The point is that a very small difference in starting conditions yield wildly different results.
Interestingly, all of those supposed spheres are around dwarf stars, which make them inherently more practical for two reasons:
1) Much less material required
2) Much longer star lifespan (trillions of years rather than a handful of billions)
However, what's interesting is that those spheres all seem to be around red dwarf stars, which are much more active and shorter-lived than white dwarfs. They're just not as stable.
Our nearest neighbor, Proxima Centauri, is a violently active flare star -- and it's also a red dwarf with an estimated lifespan of ~4 trillion years.
But white dwarfs -- which are technically stellar remnants -- are indefinitely stable. They just keep cooling. It's surmised that they'll still be quite a lot warmer than the universe's background temperature in 10^15 years.
This has yet to be observed, but red dwarf stars, when they reach the end of their lifespan, should contract and become white dwarfs. It's said that our sun will also eventually end up as a white dwarf.

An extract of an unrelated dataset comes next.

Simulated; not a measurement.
{"material": "amorphous HfAl₂O₅", "defect": "Mg in place of Hf", "method": "These results are calculated by density functional theory, in the hybrid HSE06 unless a key names another functional. The film is modelled by 6 periodic cells, with no surface, which were chosen from 8 for a low energy and a wide gap. First the learned potential PET-MAD-S 1.6 quenched them from the melt at about 70 K/ps, with springs to keep hot anions from pairing. r²SCAN then aged each by keeping whichever of over 100 local disturbances lowered it, and r²SCAN+rVV10 relaxed it to zero stress. Plain r²SCAN then relaxed its atoms once more. Each site is a random Hf atom of a cell. The film only relaxes about the defect, and isn't melted or annealed with it, so an impurity that was there during growth may be bonded otherwise. Our plane-wave PAW DFT code relaxed each charge at fixed volume and spin, first in r²SCAN (500 eV) from distorted starts and from the neighbouring charges' structures, and then in HSE06 (450 eV) from the best of those, at the k-point (¼, ¼, ¼), with Γ too for the band edges. Spin–orbit coupling and zero-point motion are left out. Charged cells have Kumagai and Oba's correction, and vertical levels that of Gake et al., both in our own code, with the film's dielectric constants from perturbation theory in r²SCAN, at Γ in one to three of its cells.", "known_error": "In our tests, mostly on vacancies, H and main-group guests in oxides and nitrides, a site's thermodynamic level in HSE06 moved by 0.05 eV in VASP at the same structures (root mean square), by 0.2 in a cell four times as large, and by 0.2 with 60% more starts, which moved a mean of six sites by 0.1. Most hardly moved, and a few by 1 eV or more. Those starts moved HSE06's vertical levels by 0.4 eV, and formation energies in both HSE06 and r²SCAN by 0.2, apart from two sites in Si₃N₄. Where we compared them, HSE06's gaps of such cells lay from about 1.5 eV under measured ones (SiO₂ and AlN) to about 1 over (Nb₂O₅), so whether a level near an edge is in a real film's gap isn't settled.", "check_against_measurements": "In HSE06, eleven vertical levels in amorphous oxides were 0.9 eV from measured absorption, photoemission and detrapping energies (root mean square), which misses our bar of 0.6, though an absorption also has the attraction that these leave out. The error in a change was 1.2 eV, against 2.1 for predicting none. HSE06's thermodynamic levels in two silicate glasses failed against redox potentials in melts: under 80% of pairs were in order, and changes were worse than predicting none. A melt compensates each charge and these cells don't, and the errors follow the defect's charge, by about 1 eV for each unit.", "definitions": "A level is the Fermi level at which two relaxed charges are equal in energy, whatever barrier lies between them. A vertical level keeps the atoms of its first charge, and has no attraction between electron and hole. Each method's edges are its own highest filled and lowest empty levels of the same cell with nothing added. They can be tail states, and they and the film's own traps can lie on the miscoordinated atoms that a fast quench leaves. U is the level at which a charge gains an electron less that at which it loses one. It is given only at sites where every carrier is on or beside the defect, and the spin on the Mg changes in both steps with no bond between anions made or broken, so its mean needn't be the difference of the mean levels. A carrier counts as spread if under about half of it lies in a sphere of 15 atoms' volume. So small a cell can't hold a shallow, hydrogen-like state. A state with no unpaired electron is spin-restricted. Each method has its own state of each charge, which is the lowest that it found, except that one with a spread carrier has to be 0.7 eV lower to count, and one with a carrier trapped elsewhere 0.5 eV. Charges that weren't tried can be lower, as the film itself can trap further carriers. A bond is any contact within 0.45 Å of the covalent radii's sum that no third atom bridges at over 80°. Formation energies have the Fermi level at the method's own valence edge, and exchange atoms with hcp Mg and hcp Hf. They leave out what the glass itself gained, where undoing the defect shows a gain. If the Mg held all the change, its formal valence would be the charge plus 4. An atom's spin or share is that in its Voronoi cell.", "charges_tried": ["0", "−1", "−2"], "site": "2 of 6", "place_angstrom": [3.79, 6.57, 0.07], "bonds_of_the_Hf_that_was_there_in_r2scan": "O at 1.95, O at 1.95, O at 2.07, O at 2.11, O at 2.18, O at 2.48 Å", "the_host_cells_atoms_by_number_of_bonds_in_r2scan": {"Al": {"4": 13, "5": 8, "6": 7}, "Hf": {"6": 6, "7": 7, "8": 1}, "O": {"2": 2, "3": 49, "4": 19}}, "structure_before_relaxing_made_from_the_r2scan_host": {"lattice_angstrom": [[10.732, -0.236, -0.228], [-0.23, 10.615, 0.02], [-0.227, 0.023, 10.949]], "positions_angstrom": {"Al1": [4.7, 9.43, 9.65], "Al2": [2.92, 1.14, 8.83], "Al3": [5.49, 3.4, 0.52], "Al4": [5.31, 6.59, 3.25], "Al5": [2.24, 4.52, 8.93], "Al6": [5.73, 9.26, 7.14], "Al7": [6.22, 8.2, 0.74], "Al8": [2.58, 7.55, 4.81], "Al9": [5.25, 9.54, 4.17], "Al10": [9.05, 7.23, 0.06], "Al11": [7.95, 2.32, 3.15], "Al12": [4.5, 2.11, 3.25], "Al13": [7.86, 7.38, 3.32], "Al14": [5.04, 6.18, 6.59], "Al15": [5.91, 1.43, 9.15], "Al16": [9.43, 2.27, 7.7], "Al17": [-0.6, 1.37, 5.15], "Al18": [4.65, 0.27, 1.13], "Al19": [2.67, 4.89, 3.55], "Al20": [5.08, 3.78, 8.22], "Al21": [10.55, 3.86, 3.59], "Al22": [0.62, 2.43, 10.45], "Al23": [8.09, 4.91, 1.52], "Al24": [1.06, 1.83, 2.57], "Al25": [8.66, 4.99, 9.36], "Al26": [5.43, 4.01, 4.84], "Al27": [6.66, 6.83, 8.88], "Al28": [0.74, 5.28, 6.14], "Hf29": [8.53, -0.19, 9.1], "Hf30": [0.55, 10.45, 7.16], "Hf31": [2.9, 3.01, 6.3], "Hf32": [6.69, 1.67, 5.87], "Hf33": [2.6, 7.97, 8.03], "Hf34": [10.46, 7.96, 4.89], "Hf35": [9.47, 9.7, 1.72], "Hf36": [1.23, 9.52, 10.48], "Hf37": [2.37, 10.08, 3.18], "Hf38": [0.43, 5.35, 0.76], "Hf39": [8.85, 2.06, 0.38], "Hf40": [9.8, 7.6, 8.19], "Hf41": [8.47, 5.2, 6.17], "O42": [7.37, 1.32, 10.04], "O43": [5.61, 3.12, 9.79], "O44": [8.56, 1.0, 2.12], "O45": [9.34, 3.96, -0.15], "O46": [6.26, 10.12, 8.63], "O47": [1.96, 6.53, 0.77], "O48": [9.52, 6.05, 1.44], "O49": [4.96, 7.33, 1.59], "O50": [9.13, 8.64, 3.42], "O51": [10.24, 9.81, 8.72], "O52": [1.07, 6.51, 4.94], "O53": [5.51, 7.72, 10.0], "O54": [2.69, 1.59, 3.19], "O55": [4.2, 3.96, 3.42], "O56": [10.38, 6.22, 6.79], "O57": [1.9, 4.11, 4.96], "O58": [4.45, 4.78, 0.48], "O59": [4.18, 9.16, 7.9], "O60": [0.35, -0.11, 5.1], "O61": [10.02, 4.21, 5.24], "O62": [8.95, 3.92, 7.9], "O63": [4.89, 0.15, 2.99], "O64": [1.16, 4.1, 10.24], "O65": [5.64, 5.45, 8.22], "O66": [8.44, 1.53, 4.71], "O67": [5.61, 9.82, 0.44], "O68": [3.46, 6.46, 3.61], "O69": [-0.24, 8.7, 0.62], "O70": [7.01, 5.95, 2.56], "O71": [1.09, 4.65, 2.64], "O72": [3.33, 3.12, 8.55], "O73": [2.4, 1.25, 7.08], "O74": [1.44, 8.68, 6.45], "O75": [8.18, 8.29, 9.41], "O76": [8.15, 6.2, 7.97], "O77": [7.16, 3.35, 1.19], "O78": [6.3, 2.51, 3.73], "O79": [7.91, 8.2, 1.21], "O80": [7.03, 3.76, 5.82], "O81": [9.57, 8.8, 6.56], "O82": [0.73, 0.12, 2.37], "O83": [0.29, 2.5, 1.15], "O84": [4.73, 2.02, 1.36], "O85": [9.45, 0.06, -0.01], "O86": [5.92, 10.25, 5.67], "O87": [3.42, 6.95, 6.39], "O88": [2.99, 6.09, 9.05], "O89": [5.65, 2.14, 7.56], "O90": [9.93, 6.18, 9.88], "O91": [-0.16, 1.77, 6.82], "O92": [1.49, 4.33, 7.38], "O93": [4.53, 2.18, 5.2], "O94": [6.24, 8.18, 3.67], "O95": [9.89, 1.83, 9.33], "O96": [4.4, 0.63, 9.7], "O97": [8.98, 3.76, 2.75], "O98": [2.82, 10.04, 1.22], "O99": [1.99, 10.06, 8.61], "O100": [8.11, 1.12, 7.39], "O101": [6.15, 7.59, 7.14], "O102": [7.46, 5.95, 10.43], "O103": [1.76, 1.18, 10.21], "O104": [3.13, 8.56, 10.18], "O105": [1.31, 8.53, 3.74], "O106": [0.9, 7.92, 9.18], "O107": [0.13, 2.37, 3.92], "O108": [3.63, 9.02, 4.52], "O109": [5.69, 5.81, 4.9], "O110": [8.69, 6.62, 4.74], "O111": [4.43, 4.34, 6.48], "Mg112": [3.79, 6.57, 0.07]}}, "gap_in_hse06_ev": 5.89, "gap_in_r2scan_ev": 4.81, "levels": [{"charges": "0/−1", "above_valence_edge_in_hse06_ev": 1.51, "below_conduction_edge_in_hse06_ev": 4.38, "above_valence_edge_in_r2scan_ev": 1.02, "notes_on_hse06": ["Here the spin changes on the atoms beside the Mg, and hardly on the Mg itself."]}, {"charges": "−1/−2", "above_valence_edge_in_hse06_ev": 1.72, "below_conduction_edge_in_hse06_ev": 4.16, "above_valence_edge_in_r2scan_ev": 0.94, "notes_on_hse06": ["Here the spin changes on the atoms beside the Mg, and hardly on the Mg itself."]}], "vertical_levels": [{"from_charge": "−1", "to_charge": "−2", "above_valence_edge_in_hse06_ev": 3.43, "below_conduction_edge_in_hse06_ev": 2.45}], "states_in_hse06": [{"charge": "0", "unpaired_electrons": 0, "carriers": "on or beside the defect", "lowest_of_the_charges_tried_at_fermi_levels": "below 1.51 eV", "formation_energy_in_r2scan_ev": 6.57, "bonds_of_the_added_Mg": "O at 1.92, O at 2.01, O at 2.01, O at 2.03, O at 2.10 Å", "new_bonds_between_anions": ["O58–O88 at 1.48 Å"], "other_minima": [{"uncorrected_energy_over_this_in_hse06_ev": -0.35, "unpaired_electrons": 2, "carriers": "some trapped elsewhere in the film"}, {"uncorrected_energy_over_this_in_hse06_ev": -0.32, "unpaired_electrons": 2, "carriers": "some trapped elsewhere in the film"}, {"uncorrected_energy_over_this_in_hse06_ev": -0.29, "unpaired_electrons": 0, "carriers": "some trapped elsewhere in the film"}, {"uncorrected_energy_over_this_in_hse06_ev": 0.64, "unpaired_electrons": 2, "carriers": "some trapped elsewhere in the film"}], "unpaired_electrons_tried_in_either_method": [0, 2], "starts": {"HSE06": 6, "r²SCAN": 26}, "largest_force_ev_per_angstrom": 0.05, "relaxed_positions_of_atoms_that_moved_over_0.15_angstrom": {"Al5": [2.3, 3.94, 9.19], "Al22": [0.46, 2.7, 10.5], "Al28": [0.84, 5.24, 6.27], "Hf33": [2.6, 8.19, 7.91], "Hf36": [1.34, 8.9, 10.71], "Hf38": [0.46, 5.65, 0.79], "O47": [1.86, 7.01, 0.66], "O51": [10.04, 9.75, 8.6], "O52": [1.11, 6.57, 5.11], "O56": [10.37, 6.08, 6.9], "O58": [4.1, 4.6, 0.4], "O59": [4.09, 9.46, 7.82], "O60": [0.2, -0.06, 5.19], "O64": [0.95, 4.39, 10.34], "O72": [3.58, 2.94, 8.3], "O74": [1.44, 8.88, 6.48], "O81": [9.55, 8.67, 6.49], "O88": [3.57, 5.03, 9.97], "O89": [5.86, 2.22, 7.58], "O92": [1.72, 4.38, 7.56], "O99": [1.77, 10.19, 9.01], "O103": [1.93, 2.21, 9.82], "O104": [3.23, 8.33, 9.97], "O106": [0.95, 7.78, 9.02]}}, {"charge": "−1", "unpaired_electrons": 1, "carriers": "on or beside the defect", "lowest_of_the_charges_tried_at_fermi_levels": "above 1.51 eV and below 1.72 eV", "formation_energy_in_r2scan_ev": 7.59, "correction_included_in_hse06_ev": 0.36, "bonds_of_the_added_Mg": "O at 1.98, O at 2.04, O at 2.06, O at 2.07, O at 2.09 Å", "atoms_with_most_spin": [{"atom": "O58", "spin": 0.89, "from_the_added_atom_angstrom": 2.1, "bonds": "Al at 1.80, Mg at 2.09 Å"}], "other_minima": [{"uncorrected_energy_over_this_in_hse06_ev": -0.36, "unpaired_electrons": 1, "carriers": "some trapped elsewhere in the film"}, {"uncorrected_energy_over_this_in_hse06_ev": 0.07, "unpaired_electrons": 1}, {"uncorrected_energy_over_this_in_hse06_ev": 0.8, "unpaired_electrons": 1}], "unpaired_electrons_tried_in_either_method": [1], "starts": {"HSE06": 5, "r²SCAN": 16}, "largest_force_ev_per_angstrom": 0.03, "relaxed_positions_of_atoms_that_moved_over_0.15_angstrom": {"Al2": [2.85, 1.35, 9.06], "Al5": [2.23, 4.34, 9.1], "Al6": [5.5, 9.31, 7.1], "Al10": [8.86, 7.27, 0.0], "Al13": [7.95, 7.25, 3.14], "Al22": [0.52, 2.88, 10.55], "Hf29": [8.38, -0.23, 9.05], "Hf30": [0.67, 10.56, 7.33], "Hf33": [2.59, 7.72, 8.14], "Hf36": [1.31, 9.07, 10.8], "Hf38": [0.45, 5.84, 0.84], "Hf40": [9.7, 7.64, 8.07], "O45": [9.22, 4.02, -0.04], "O46": [6.09, 10.2, 8.55], "O47": [1.88, 7.12, 0.78], "O48": [9.37, 6.16, 1.49], "O51": [9.88, 9.81, 8.29], "O53": [5.52, 7.82, 9.89], "O59": [3.94, 9.24, 7.87], "O60": [0.21, -0.15, 5.34], "O64": [0.9, 4.6, 10.39], "O69": [-0.38, 8.64, 0.65], "O72": [3.55, 3.26, 8.34], "O73": [2.53, 1.2, 7.27], "O74": [1.29, 8.71, 6.74], "O81": [9.14, 8.38, 6.35], "O88": [2.93, 5.97, 9.16], "O89": [5.79, 2.25, 7.58], "O90": [9.8, 6.29, 9.89], "O95": [9.93, 1.95, 9.42], "O99": [1.5, 10.61, 9.41], "O101": [6.03, 7.67, 7.09], "O103": [2.1, 2.59, 10.01], "O105": [1.38, 8.56, 3.88], "O110": [8.78, 6.43, 4.54], "O111": [4.51, 4.36, 6.32]}}, {"charge": "−2", "unpaired_electrons": 0, "lowest_of_the_charges_tried_at_fermi_levels": "above 1.72 eV", "formation_energy_in_r2scan_ev": 8.53, "correction_included_in_hse06_ev": 0.97, "bonds_of_the_added_Mg": "O at 1.96, O at 2.06, O at 2.07, O at 2.08, O at 2.12 Å", "other_minima": [{"uncorrected_energy_over_this_in_hse06_ev": 0.25, "unpaired_electrons": 0}], "unpaired_electrons_tried_in_either_method": [0], "starts": {"HSE06": 2, "r²SCAN": 10}, "largest_force_ev_per_angstrom": 0.052, "relaxed_positions_of_atoms_that_moved_over_0.15_angstrom": {"Al2": [2.89, 1.36, 9.13], "Al5": [2.72, 4.31, 9.8], "Al6": [5.5, 9.3, 7.11], "Al10": [8.87, 7.25, 0.01], "Al13": [7.96, 7.26, 3.16], "Al22": [0.57, 2.87, 10.59], "Hf30": [0.72, 10.56, 7.37], "Hf31": [2.84, 3.11, 6.54], "Hf33": [2.59, 7.69, 8.18], "Hf36": [1.33, 9.06, 10.83], "Hf38": [0.46, 5.86, 0.87], "O46": [6.12, 10.18, 8.56], "O47": [1.9, 7.13, 0.83], "O48": [9.37, 6.14, 1.5], "O49": [4.96, 7.17, 1.53], "O51": [9.92, 9.81, 8.3], "O58": [4.12, 4.57, 0.23], "O59": [3.94, 9.22, 7.9], "O60": [0.24, -0.16, 5.37], "O64": [1.03, 4.57, 10.54], "O69": [-0.37, 8.61, 0.68], "O72": [3.55, 3.26, 8.52], "O73": [2.56, 1.23, 7.34], "O74": [1.26, 8.7, 6.79], "O81": [9.12, 8.39, 6.37], "O88": [2.94, 6.0, 9.17], "O91": [-0.06, 1.86, 6.9], "O95": [9.99, 1.98, 9.43], "O99": [1.54, 10.59, 9.42], "O103": [2.19, 2.46, 10.28], "O105": [1.4, 8.58, 3.91], "O110": [8.77, 6.44, 4.56]}}]}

0.8606], ["O", 0.5166, 0.5132, 0.6478], ["O", 0.6084, 0.9727, 0.9013], ["Ga", 0.673, 0.5017, 0.6739], ["O", 0.8345, 0.4958, 0.6923], ["O", 0.9573, 0.1959, 0.9077], ["Ga", 0.3446, 0.3443, 0.7045], ["Ga", 0.788, 0.7149, 0.7664], ["Ga", 0.1279, 0.896, 0.7402], ["O", 0.6519, 0.3338, 0.6469], ["O", 0.0192, 0.0171, 0.649], ["O", 0.1455, 0.6315, 0.6928], ["Ti", 0.6221, 0.4645, 0.8762], ["O", 0.1686, 0.3283, 0.9607], ["O", 0.8261, 0.1515, 0.9617], ["Ga", 0.1612, 0.4831, 0.6708], ["Ga", 0.0585, 0.0485, 0.8456], ["Ga", 0.0685, 0.8977, 0.9407], ["O", 0.1217, 0.0862, 0.8074], ["O", 0.6916, 0.3661, 0.964], ["O", 0.841, 0.6534, 0.6482], ["Ga", 0.3394, 0.3503, 0.8334], ["Ti", 0.5666, 0.1151, 0.8806], ["Ga", 0.2783, 0.1339, 0.8897], ["O", 0.7281, 0.823, 0.7435], ["O", 0.6782, 0.5106, 0.9184], ["O", 0.6657, 0.6591, 0.6932], ["O", 0.9589, 0.3476, 0.8526], ["O", 0.8387, 0.5914, 0.7539], ["O", 0.7947, 0.9998, 0.7928], ["O", 0.3433, 0.0403, 0.6979], ["O", 0.6605, 0.8187, 0.9633], ["Ti", 0.1807, 0.0169, 0.6761], ["Ti", 0.5234, 0.3185, 0.9391], ["O", 0.6145, 0.5956, 0.7895], ["O", 0.868, 0.96, 0.8538], ["Ga", 0.9863, 0.0627, 0.7779], ["O", 0.6735, 0.1042, 0.8443], ["O", 0.8944, 0.4402, 0.9079], ["O", 0.6413, 0.8314, 0.6487], ["O", 0.3301, 0.1473, 0.647], ["Ti", 0.9024, 0.7913, 0.8823], ["Ti", 0.2369, 0.4228, 0.7671], ["O", 0.8213, 0.1465, 0.6478], ["Ga", 0.8148, 0.8368, 0.7041], ["Ti", 0.0068, 0.3694, 0.8916], ["Ga", 0.3155, 0.5518, 0.932], ["Ga", 0.728, 0.9734, 0.8328], ["O", 0.1704, 0.8481, 0.9641], ["O", 0.5801, 0.7895, 0.8472], ["O", 0.8561, 0.3119, 0.7443], ["O", 0.0026, 0.323, 0.6919], ["Ga", 0.6548, 0.0688, 0.9394], ["Ti", 0.8688, 0.5368, 0.9373], ["O", 0.5296, 0.9941, 0.754], ["O", 0.7911, 0.622, 0.8635], ["O", 0.4929, 0.7878, 0.7895], ["O", 0.766, 0.807, 0.9064], ["Ga", 0.2906, 0.0828, 0.7943], ["O", 0.5996, 0.1951, 0.9191], ["O", 0.0201, 0.8675, 0.7041], ["O", 0.4382, 0.3113, 0.9023], ["O", 0.1485, 0.3237, 0.6466], ["O", 0.5071, 0.3349, 0.6938], ["O", 0.3304, 0.6443, 0.6473], ["O", 0.9883, 0.5226, 0.964], ["O", 0.5025, 0.994, 0.964], ["Ga", 0.516, 0.4001, 0.7738], ["O", 0.4959, 0.6419, 0.914], ["O", 0.4877, 0.8072, 0.6986], ["O", 0.5023, 0.4977, 0.851], ["O", 0.9901, 0.9953, 0.9637], ["O", 0.8215, 0.0064, 0.6941], ["Ga", 0.841, 0.3302, 0.7049], ["O", 0.5111, 0.4926, 0.9625], ["Ga", 0.9982, 0.6415, 0.6706], ["Ga", 0.6446, 0.9143, 0.763], ["Ga", 0.5049, 0.6489, 0.8155], ["O", 0.3158, 0.9387, 0.8077], ["O", 0.3186, 0.4793, 0.8077], ["Ga", 0.9854, 0.1616, 0.6717], ["O", 0.1942, 0.4883, 0.9013], ["O", 0.6375, 0.1565, 0.6982], ["O", 0.824, 0.6703, 0.964], ["O", 0.585, 0.2976, 0.7542], ["O", 0.1442, 0.8341, 0.6498], ["O", 0.1724, 0.17, 0.6946], ["O", 0.1425, 0.0713, 0.9192], ["Ga", 0.3018, 0.7116, 0.7173], ["Ga", 0.4962, 0.6594, 0.6728], ["O", 0.2911, 0.074, 0.753], ["Ga", 0.6584, 0.6709, 0.9408], ["Ga", 0.0415, 0.1623, 0.9391], ["O", 0.4133, 0.2751, 0.8056], ["O", 0.9807, 0.8911, 0.7656]]}, "definitions": "The barrier for holes is the channel's valence edge less the insulator's, and that for electrons is the insulator's conduction edge less the channel's. By our own rule, the glass's valence edge passes over one filled level for every 20 anions, which in oxides usually puts it 0.2 to 0.7 eV under the highest, and with nitrogen can put it further. Its conduction edge passes over up to as many empty levels that are spread over fewer than ten atoms.", "run_times": ["r²SCAN and HSE06 on the channel's crystal (8 atoms): 8 s on 16 vCPUs (Intel Xeon).", "melt, quench and vibrations of the glass with PET-MAD, 6 runs (117 atoms): 940 to 2,335 s each on 4 vCPUs (AMD EPYC, Intel Xeon).", "r²SCAN relaxation of the glass in the DFT code, 6 runs (117 atoms): 275 to 607 s each on 16 vCPUs (Intel Xeon).", "levels of the glass in the DFT code, once with HSE06 and twice with dielectric-dependent PBE0, 6 runs (117 atoms): 354 to 518 s each on 16 vCPUs (AMD EPYC, Intel Xeon).", "melt and quench of the insulator on the channel with PET-MAD, 10 runs (284 atoms): 1,188 to 1,996 s each on 16 vCPUs (AMD EPYC).", "r²SCAN relaxation of the stack in the DFT code, 10 runs (380 atoms): 210 to 514 s each on 16 vCPUs (Intel Xeon)."]}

White dwarfs are superlatively stable, long-lived, and quite hot. And there are already quite a lot of them. If you're going to build a Dyson sphere/swarm, they're a very good choice. Though red dwarfs aren't bad...
If you are on the level to think about building a Dyson sphere, you are probably also able to create solid matter from the star's energy itself and the other matter floating around the star system. At that point, it's more a question of how long it takes, then how you do it.
I don't think the article and researchers meant it's actual rigid sphere, that's just the Star Trek based popular opinion. Dyson Sphere is Dyson Swarm, people just didn't get it the first time.
it can be super thin (compared to sun scale) so you wont need lots of material, like you dont need lots of gold to plate contacts. And as there is not a lot of mass there will be not a lot of influence on gravitational field.